Food Not Bombs: Taking Control of Our Rights



Food Not Bombs is a movement dedicated to promoting peace and community building through the sharing of our most basic good: food. The group was started in Cambridge, Massachusetts in 1980 by anti-nuclear activists. It has now spread to more than a hundred independent charters based in the Americas, Europe, Africa, the Middle East, Asia and Australia. If you want to know more about the history of the group click here.

The Food Not Bombs effort in the Pioneer Valley has been happening in Amherst and Northampton for some time. From the various occasions I have eaten with the group I have noticed trends that are both amusing and telling of a culture unaccustomed to friendly invitations from strangers. “Free food!” Someone will say to the passer-by who looks up briefly in a state of shock that very quickly turns into indifference. Sometimes people will offer a bemused smile and comment on the curious things on the table. “What is that? Stew?” As if it were a rarity. A thing  tainted by being on the street, a thing offered for free (disgusting) by both young and old people who just want whoever is hungry to sit and have a meal.

I should mention that all the ingredients used come from vendors who give away perfectly good food that fails to meet a protocol. What protocol are we talking about really?

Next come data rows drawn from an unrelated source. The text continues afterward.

ML estimates for known or invented materials

[ML-DFT-r2SCAN] STeY3 [P21/m], (20-3) face: work function = 3.06 eV
[ML-r2SCAN+rVV10] OSTi [P3m1], (0001) face: surface energy = 0.18 J/m2
[ML-rev-vdW-DF2] La2MnS5Y [Cmc21]: formation energy = -1.96 eV/atom
[ML-r2SCAN+rVV10] S3Sc2 [Cmc21]: mean electron effective mass = 0.80 m_e
[ML-r2SCAN+rVV10] LiS3Sb [R3m], (10-11) face: surface energy = 0.35 J/m2
[ML-r2SCAN+rVV10] Bi2Y [Pnma]: plasma frequency = 3.18 eV
[ML-HSE06 with spin–orbit coupling] InP/Ga0.25In0.75P heterostructure on a (001) In0.1875Ga0.8125As substrate (remark: this method failed a lab check): hole barrier from the first layer into the second = 0.09 eV
[ML-r2SCAN+rVV10] AuIn2LiSe2Te2 [C2]: hole mass = 0.57 m_e
[ML-r2SCAN+rVV10] GeSe monolayer/Ir (100): unrelaxed work of separation = 3.39 J/m²
[ML-r2SCAN+rVV10] As–Te–Se glass (25 at.% As, 57 at.% Te and 18 at.% Se) (remark: a learned potential made the glass): density = 5.29 g/cm³
[ML-DFT-r2SCAN] MgNbZr2C4 [Imma], Mg and Zr on each other's sites, charge: 0: energy to exchange two nearby atoms = 0.42 eV
[ML-DFT-r2SCAN] CoPt/amorphous HfO2 stack (remark: a learned potential made the glass; this method failed a lab check): effective work function = 4.81 eV
[ML-r2SCAN+rVV10 with HSE06 band edges] TbMg (100) (Pm-3m) on top of SrCN2 (01-12) (R-3m) (remark: this method failed a lab check; 4f levels left out): electron barrier = 0.73 eV
[ML-DFT-r2SCAN] AlAs (110)–NiGe interface: interface energy = 1.22 J/m²
[ML-DFT-r2SCAN] AgCdHf2 [P21/m]: shear modulus = 38.9 GPa
[ML-DFT-r2SCAN] Ge3IrLuO22Sr12 [P21/m]: electronic permittivity = 3.91
[ML-r2SCAN+rVV10] monolayer WSSe (S side down) on ZrC(100): unrelaxed work of separation = 0.54 J/m²
[ML-r2SCAN+rVV10 with HSE06 band edges] SrF2 (111) (Fm-3m) grown on MgSe (100) (Fm-3m): valence offset (film less substrate) = -5.19 eV
[ML-DFT-HSE06] AsAu2La5 [Pbam]: estimated band gap = 0.00 eV
[ML-r2SCAN+rVV10] AuGaS3Zn [Cm], T = 300 K: isotopically pure lattice thermal conductivity = 1.62 W/(m K)
[ML-r2SCAN+rVV10] Si-Zr-O-N glass (cation ratio Si:Zr = 84:16, N/(N+O) = 0.4) (remark: a learned potential made the glass): density = 3.12 g/cm³
[ML-DFT-r2SCAN] CrCs3S2Se2 [Fmm2]: phonon-limited resistivity at 300 K = 122 μΩ cm
[ML-r2SCAN+rVV10] Ag2Mg2TeO6 [C2/m]: hole mass = 1.55 m_e
[ML-r2SCAN with HSE06's shift] amorphous Al84B16 oxide (remark: a learned potential made the glass; this method failed a lab check): estimated Tauc gap = 5.85 eV
[ML-r2SCAN+rVV10 with HSE06 band edges] monolayer MoSe2 on W(110) (remark: this method failed a lab check): electron barrier = 0.80 eV
[ML-r2SCAN+rVV10] Fr2Sb2H18C13O6 [R3m]: estimated band gap = 4.10 eV
[ML-DFT-r2SCAN] Au3InMg6Rh2 [Pm]: phonon-limited resistivity at 300 K = 12.9 μΩ cm
[ML-DFT-r2SCAN] Ni4B3 [C2/c]: plasma energy in r2SCAN = 3.38 eV
[ML-r2SCAN+rVV10] Ga0.64La0.19Sn0.17Ox glass (remark: a learned potential made the glass): Young's modulus = 107 GPa
[ML-DFT-HSE06] NiZr4O4(PO4)4 [P21/c]: estimated band gap = 2.35 eV
[ML-HSE06 with spin–orbit coupling] GaSb0.5As0.5/In0.3125Al0.25Ga0.4375As0.3125Sb0.6875 heterostructure on a (110) InAs substrate (remark: this method failed a lab check): electron barrier from the first layer into the second = 0.46 eV
[an ML model of a dielectric-dependent hybrid with spin–orbit coupling] β-Al1.25In0.25Ga0.5O3/β-Al1.5Ga0.5O3 on β-Al0.5Ga1.5O3(−201) (remark: this method failed a lab check): electron barrier from the first layer into the second = 0.46 eV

I would deem it the protocol of planned obsolescence, a term coined in the post World War II reconstruction era. It is “instilling in the buyer the desire to own something a little newer, a little better, a little sooner than is necessary”. In terms of produce, it is the art of pushing expiration dates a little sooner than necessary, in order for vendors to have to keep buying in higher quantities and forcing them to throw out much of the food they buy.

The people who do sit, like I have in several occasions, get to enjoy delicious home vegetarian cooked meals and get the chance to share conversation with a diverse group of people. It never fails to be uplifting and better yet, it is a reminder of what basic community forming is in the simplest way.